Hafiz Saeed, and the perils of Indo-Pak 'tandoor' diplomacy
Among the constituency of the liberal peaceniks, there is a wistful longing for India to break bread (or, more appropriately, tandoori roti) with Pakistan at whatever cost. The ISI and the Pakistani military may be waging proxy war in Kashmir and elsewhere, but these bleeding hearts will hold candle-light vigils at Wagah and let out soulful sighs over what might have been. And, worse, they will blame Indian officialdom for failing to make the effort to make magnanimous peace with the "younger brother".
The news that Prime Minister Manmohan Singh will host visiting Pakistani President Asif Ali Zardari for lunch on Sunday has given cause for yet more misplaced bhai-bhai bonhomie. In their exuberance, they have overlooked the fact that even as the lunch menu is being drawn up, everyone from Pakistan's Prime Minister to its opposition leaders is speaking up in defence and borderline praise of Hafiz Saeed, the Lashkar-e-Taiba chief who masterminded the 2008 Mumbai terror attacks along with his Pakistani handlers.
Lasting peace must await a time when Pakistan stops sponsoring jihadi snakes like Hafiz Saeed.
Their defence comes in the context of the US announcement of a $10 million bounty for information that will lead to the trial and conviction of Saeed, which came barely days ahead of Zardari's visit. That US announcement was, of course, inconvenient for peaceniks, but it didn't take the bounty offer to show up the Pakistani establishment's double dealing on terrorism, particularly in relation to the LeT and Saeed.
Saeed is, as commentator Sadanand Dhume observes in the Wall Street Journal, the Pakistan army's favourite jihadist. Retired officers of elite Pakistani army units, including the Special Services Group, train LeT, who is prized as an "asset" in Pakistan's proxy war on India. LeT training camps are located near Pakistan army bases, and both the Army and the LeT recruit from pretty much the same villages.
India has long sought the arrest and trial of Saeed for his role in the Mumbai attacks, but Pakistani authorities have resisted anything but the most cosmetic – and fleeting – action, which mostly manifested itself in periodic bouts of showpiece house arrests.
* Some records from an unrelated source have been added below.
Computed values

TPSS predicts that molybdenum chromium nitride (Mo7CrN8) (#156) (remark: doubtful: the average over energy may be far from the value at the Fermi level itself, and can even change the other way) has an electronic density of states near the Fermi level (within about 0.4 eV) of 0.426 states/eV per atom.
GGA-PBEsol gives CuAu-ordered GaP0.5As0.5 (#115) (remark: doubtful) an average ε∞ of 12.23.
HSE06@PBE predicts that AsTaF8 (Cmmm) (at 0.5 GPa) has a calculated band gap of 4.3 eV.
GGA-PBEsol gives SiTa (I-4m2) a ΔEf of 0.1 eV atom⁻¹.
DFT-LDA predicts that manganese rhodium nitride (Mn3RhN) (#221) (6 GPa) (remark: without LO-TO splitting) has a top zone-centre optical mode of 645 1/cm.
r²SCAN gives WC-type NbN (12 GPa) an a-axis length of 2.917 Å, a length of lattice vector c of 2.849 Å, a density of 8.455 g/cm^3, a mean nearest-neighbour distance of 2.206 Å, a shortest N–neighbor distance in the first coordination shell of 2.206 Å and a d_max from N to its first coordination shell of 2.206 Å. Experimentally, NbN (WC type, P-6m2) at ambient pressure has a = 2.95 Å (Nb-rich limit of homogeneity range). Experimentally, NbN (phase not stated) at ambient pressure has a density of 8.4 g/cm³ (298 K).
r2SCAN+D3(BJ) gives t-Se (ε_biax = +2% in the (0001) plane) a hole effective mass (harmonic mean over directions) of 0.430 m₀, an E(ε) − E(0) of 1.246 meV per atom and a mean in-plane stress σ∥ (positive = tensile) of 0.356 GPa. Experiment gives unstrained Se (trigonal, P3121) a hole mass of 1.4 m_e (density-of-states).
MACE-MPA-0 (machine-learned potential) predicts that strontium scandium tantalum oxide (Sr2ScTaO6) (#15) (ε_biax = +0.5% in the (001) plane) has a volume per atom of 14 Å³ per atom.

If there is one hurdle to normalisation of relations between India and Pakistan, it is the latter's cussed and continued support for terror groups directed at India. The near-unanimity of political support within Pakistan for Saeed, who only on Friday gave a call for jihad against America, establishes that anti-Indian sentiment runs deep. Ironically, even leaders of the party of Imran Khan, the man whom Indian peaceniks see as the Great Hope for Indo-Pak reconciliation, have come out in support of Saeed. "If anything happens to Saeed (arising from the US bounty offer), every Pakistani will become a Saeed," one thundered on Friday.
It is doubtless true that in recent years, the Pakistani civilian administration, which is waging its own battle with the ISI and the military establishment at home, has toned down its rhetoric on Kashmir in international fora – much to the agony of secessionist leaders like Syed Ali Shah Geelani (he of the "Hum Pakistani hai, Pakistan hamara hai" fame). Yet, so long as Pakistani leaders, from the Prime Minister downward, speak up in defence of venomous jihadi terrorists like Saeed – and the Pakistani military-ISI establishment breeds terrorists for use against India – any talk of peace in the near term is reckless.
Writing in the Indian Express on Friday, Sanjaya Baru, who served as media advisor to Manmohan Singh for four years from 2004, recalls how his intervention in 2005 changed the government's mind on inviting President Pervez Musharraf (who was angling for an invitation to witness a cricket match in Delhi). Baru's point – on the need to downplay the importance of visits by the leaders of both India and Pakistan – is well made. But when he cites the example of Europe, where heads of government travel to each other's capital without too much protocol, he oversimplifies the problem. Indicatively, if any of those European states were actively sponsoring terrorist groups to carry out attacks on another's territory and people, it would hardly create an atmosphere conducive for congenial visits.
The John Lennon-esque "imagine there's no country" sentiment for peace has a certain romantic quality to it. But the yearning for lasting peace must await a time when, at the very least, Pakistan no longer spawns terrorist snakes like Hafiz Saeed in its backyard – and slips them across the border.
When Manmohan Singh hosts Zardari for lunch on Sunday, one hopes that in his eagerness to secure his legacy as a peacemaker, he doesn't overreach himself – in the way he did at Sharm-el-Sheikh. If he would only spare a thought for the victims of the Mumbai attacks and other jihadi monstrosities that Pakistan has unleashed in India, he would surely choke on his tandoori roti.